I also have to mention that some refugees still label themselves refugees despite being here for many years. They forget that they have passed that stage of being a refugee and can be considered like everyone else. Even if they are still a Permanent Resident (green card holder) or a new American Citizen.

I believe that, the moment a refugee gets a chance to be resettled to the USA or any other third country resettlement they should no longer be called a “refugee.” The situation that made that person a refugee in the first place is no longer a lived reality. The United Nations High Commissioner for Refugees (UNHCR) defines a refugee as,

"Someone who has been forced to flee his or her country because of persecution, war, or violence. A refugee has a well-founded fear of persecution for reasons of race, religion, nationality, political opinion or membership in a particular social group.”

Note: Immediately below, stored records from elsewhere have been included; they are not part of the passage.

Neural-network predictions for materials that may not exist (not first-principles results).

Compound	Space group	System	Theory	Remark	Result
Na3Al13S21	Cm	-	ML-HSE	-	predicted band-gap energy 3.33 eV
P21/c La2SiO5 (010) covered by Cmce Ga (001)	-	-	ML-r²SCAN+rVV10 with HSE06 band edges	this method failed a lab check	n-type barrier height 2.32 eV
Na3AcBi2Se6 (sodium actinium bismuth selenide)	P-4	Ac_Bi center	ML-r²SCAN+rVV10 with HSE06 band edges	further charges may be stable	ε(+/0) − Ev 0.14 eV
InSb3Te6	P21/m	-	ML-HSE06+D3	-	predicted band-gap energy 0.13 eV
Ga	Fm-3m	dilute Ba solute	ML-r²SCAN	-	enthalpy of solution from the pure element 1.36 eV
FeHf2O10P2	P21/c	interchange of one Fe atom and one Hf atom, charge: 0	ML-r²SCAN+U	-	total energy change on exchanging the positions of two nearby atoms 1.81 eV
TiN (100)/ML PdS2 contact	-	-	ML-r²SCAN+rVV10 with HSE06 band edges	this method failed a lab check	n-type barrier height 0.55 eV
Mg2Y on AlGaN2(0001)	-	-	ML-r²SCAN with HSE06 band edges	this method failed a lab check	n-type barrier height 1.03 eV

Properties predicted by machine learning for materials that may not exist (not simulated directly):

| Compound | Symmetry | Theory | Interband ε2 (1 eV) |
|---|---|---|---|
| Hf6InMg | P4/mmm | ML-r²SCAN | 46.6 |
| NiPdPt5Rh2 | C2/m, monoclinic | ML-r²SCAN | 69 |
| Mg2NiCu4Zn3 | P-4m2 | ML-r²SCAN | 32.4 |
| SnSbP | Cm | ML-r²SCAN | 32.3 |
| BaZr2Al | P63/mmc | ML-r²SCAN | 29.8 |
| Sr6Tm5Ir3Pd3Pt3 | P-1, triclinic | ML-r²SCAN | 29.3 |
| Lu4B3N4 | P-1 | ML-r²SCAN | 8.8 |
| Sc6SiTe3S2 | R-3m, rhombohedral | ML-r²SCAN | 8.6 |
| RhCoAs4 | P21/c, monoclinic | ML-r²SCAN | 9.1 |
| Pd8SnTe2 | C2/m, monoclinic | ML-r²SCAN | 36.6 |
| Sr2CoMoN | P4/mmm, tetragonal | ML-r²SCAN | 20.7 |
| LaGa3Sn2 | P-62m, hexagonal | ML-r²SCAN | 68 |
| Ti2Ni2Al | P42/mnm, tetragonal | ML-r²SCAN | 43.9 |
| La3Rh2Bi4 | C2/m, monoclinic | ML-r²SCAN+rVV10 | 25.3 |
| SrCrCoTc4Mo2P26 | P1 | ML-r²SCAN | 7.0 |
| InAlOCl | Pmmn, orthorhombic | ML-r²SCAN | 1.64 |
A fitted model's guesses for known or invented materials (not calculations).

formula	space group	case	method	remark	result
Fe	Im-3m	dilute Ru solute	ML-r²SCAN	-	impurity solution energy relative to its pure element 0.37 eV
La2FeRh3	R-3m	-	ML-r²SCAN	-	estimated band gap Eg 0.00 eV
Zr3C2Te	P-3m1	-	ML-r²SCAN	-	G 108 GPa
CaSc2TiO6	R3	-	ML-r2SCAN+U and HSE06	-	low-frequency dielectric constant 21.1
amorphous Si93W7 oxide	-	-	ML-r2SCAN+rVV10	a learned potential made the glass	gravimetric density 2.55 g cm⁻³
TiN(001) on Li2SiO3(100) (lithium metasilicate structure)	-	-	ML-r2SCAN+rVV10 with HSE06 band edges	-	electron injection barrier 1.92 eV
melt-quenched amorphous Ge9Sb52Te20Se19	-	-	ML-r2SCAN+rVV10	a learned potential made the glass	formation energy per atom (E_form) 0.01 eV/atom
TiVCu4Ni2O8	P-4	-	ML-r2SCAN+U	without LO-TO splitting	highest Γ-point phonon frequency 752 cm^-1
CsDyS2	P63/mmc	-	ML-r2SCAN, averaged at 300 K, over all directions	-	avg. mh* 1.16 m_0
LaSi/Ge(110)	-	-	ML-r²SCAN	-	areal energy density of the interface -0.41 J/m2
KCsAg2I4	I222	-	ML-r2SCAN+rVV10	-	mh* 0.78 m_0
Sr3FeWO7	I4mm	-	ML-HSE06	-	high-frequency relative permittivity 4.36
Li7NbO6	R3	single Li ↔ Nb site swap, charge: 0	ML-r²SCAN	-	energy cost of swapping two nearby atoms 2.11 eV
K2LiCoCl6	P-3m1	-	ML-HSE06	-	estimated band gap Eg 3.32 eV
YNiBi(110)/SrS(100) heterointerface	-	-	ML-r2SCAN+rVV10 with HSE06 band edges	-	VBM of YNiBi relative to SrS 2.88 eV
Sr4RhTaO8	Cmmm	La on Sr's site	ML-HSE06	further charges may be stable	(+1/0) charge transition level above the VBM 2.95 eV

# Machine-learning estimates for materials that may not exist

compound, method, remark, Schottky barrier to the conduction band [eV]
Co₂FeAl(110) [Fm-3m]/copper germanium selenide (010) [Cc], ML-r2SCAN+rVV10 with HSE06 band edges, this method failed a lab check, -0.18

Estimates, from a fitted model

For each compound: ML-estimated volume per atom V₀ [Å³ per atom]; ML-estimated melting point [K]; ML-estimated Debye temperature [K]
Y2TiPtO7 | 11.84 2055 460
Ta3SN | 14.57 2353 320
Cs2KFeC6O6 | 18.07 909 270
Zr2TeN2 | 16.69 2290 390
MgH4Hf6I2O2 | 15.20 1676 270
CeCuRh | 18.20 1185 200
BaSe1.5S0.5O3 | 19.14 976 220
RbKSeO4 | 18.24 936 250
KP2HF12 | 13.46 322 220
KRb0.6Cs0.4ZnO2 | 19.00 1115 260
BaSi2H2O6 | 12.11 1124 390
YHo3S6 | 22.6 1860 290
Rb4Zr3Te9 | 36.8 1154 140
La2Se3O12 | 14.86 1054 310
Y3Ir2 (P4/mbm) | 23.0 1691 210
monoclinic AsIO2F8 (P21/c) | 14.92 326 190
monoclinic GaO2ClF6 (P2/c) | 13.92 327 240
SbSe0.7Te0.3OCl9 | 27.6 324 140
AlS2NO4 | 15.50 711 370
Na2H2SeO5 | 12.36 661 340
Cu0.0075Ag0.0225As1.94Se2.94 | 26.0 645 180
KNiBr3 | 27.5 907 160
LiVLa2O6 | 12.35 1714 400
NdAs2BrO4 | 16.51 1079 310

Compound  Space group  System  Functional  Remark  Result
orthorhombic Zr4BN2  Ima2  neutral vacant zirconium site (Va_Zr), Zr-rich  ML-DFT (r2SCAN)  -  formation energy 3.39 eV
a-As12Sb21Te67  -  -  ML-r2SCAN+D3  a learned potential made the glass  formation energy 0.05 eV/atom
cubic Mg3CdTe4  P-43m  cadmium-on-tellurium antisite (Cd_Te)  ML-r2SCAN+rVV10 with HSE06 band edges  further charges may be stable  transition level above valence band (0/-1) 2.43 eV
amorphous Ge15Se62Te23  -  -  ML-r2SCAN+D3  a learned potential made the glass  formation energy -0.03 eV/atom
stack with a mixed oxide of yttrium (75%) and promethium (25%) between amorphous SiO2 and amorphous HfO2  -  -  ML-DFT (r2SCAN)  a learned potential made the glass; this method failed a lab check; the HfO2 is largely crystalline  threshold shift -0.435 V
amorphous Ta60Si34Sr6 oxynitride with 30% N  -  -  ML-hybrid DFT (HSE06)  a learned potential made the glass  predicted gap with tail states 3.38 eV
monoclinic AgNb3O8  P21/c  -  ML-r2SCAN, quasi-harmonic to first order  -  mean linear thermal expansion at 300 K by r2SCAN 7.0 10⁻⁶/K
P3121 SiO2(10-10) on I-42d AgGaTe2(110)  -  -  ML-r2SCAN+rVV10 with HSE06 band edges  -  valence offset (film less substrate) -3.79 eV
Estimates, from a fitted model

For each compound: ML-estimated Debye temperature θ_D [K]; ML-estimated shear modulus [GPa]; ML-estimated highest phonon frequency [cm-1]; ML-estimated thermal conductivity [W/mK]
TaGa2Fe2Ni4 is 298 59 280 12
YIn2 is 230 31.8 180 16
Ru0.72Au0.28 is 369 113 240 51
Au0.34Pd0.66Te2 is 189 24.0 180 12
V2.76SiMo0.24 is 529 93 400 15
AlFe2Co is 467 89 340 23
Li12Ge13Te17Se2 is 205 15.3 320 0.79
CaH20S2N2O14 is 361 10.2 3300 1.0
BaNiMoAs2 (#139) is 269 40.2 280 11
V0.77Nb0.23 is 328 41.3 310 15
BaAg2TiTe4 is 145 12.2 260 0.51
Nb0.59Zr0.41S2 is 283 27.8 390 5.6
Zn3Sb1.99Te0.01 is 208 19.2 190 1.9
B0.95Al0.05 is 1175 174 1200 39
I4/mmm SrCrNiO4 is 418 52 750 3.0
HfRhSb is 297 69 200 10
W2PtC is 351 142 600 20
Er0.9Dy0.1 is 185 27.8 130 9
YRu2 is 263 43.0 270 14
NbPAs3C is 448 86 670 8
ZrWSe5 is 178 17.2 330 1.6
Mg0.53Co0.47Se (#129) is 236 20.1 290 2.8
Zr2Ni0.78Fe0.22 is 224 24.2 210 7.4
Lu0.6Al0.4MnSi is 410 75 410 4.8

According to ML-HSE06 + SOC, a Zn0.4375Mg0.5625S0.25Se0.75/GaSb0.375As0.625 heterostructure on Ge(001) (remark: this method failed a lab check) has a conduction band step from Zn0.4375Mg0.5625S0.25Se0.75 to GaAs0.625Sb0.375 of -0.2 eV.
According to ML-HSE06 + SOC, a Cd0.625Hg0.375S/GaAs heterostructure on Al0.375Ga0.625P(001) (remark: this method failed a lab check) has a conduction band step from Hg0.375Cd0.625S to GaAs of 1.1 eV.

Why would they need to be called a “refugee” if they are safe now, not forced to flee, no more persecution or violence targeting them?

A new terminology is needed. I personally prefer to use “Former Refugee.” This simple change can make all the difference. It reminds us that we once struggled in that life, but no more. We do not live the life of a “refugee” anymore. It sounds like freedom and a fresh start to me!

a visual display at World Refugee Day in San Diego, CA.

Other options include Permanent Resident (those that are not citizens yet but are legally living in the U.S., aka green card holder). After living 5 years in the U.S. a person can apply for citizenship. Once they become a citizen I believe they should be called an American, like everyone else, or a US citizen from [Country] if they want to mention where he/she comes from.

When we stop calling a former refugee a “refugee” we contribute to that person growing into a new sense of belonging, acceptance, inclusion, and consideration. This especially needs to start with former refugees themselves. We need to stop using that label among ourselves. Next, organizations need to stop using the term. Then that awareness can spread to the general public and build confidence within the community.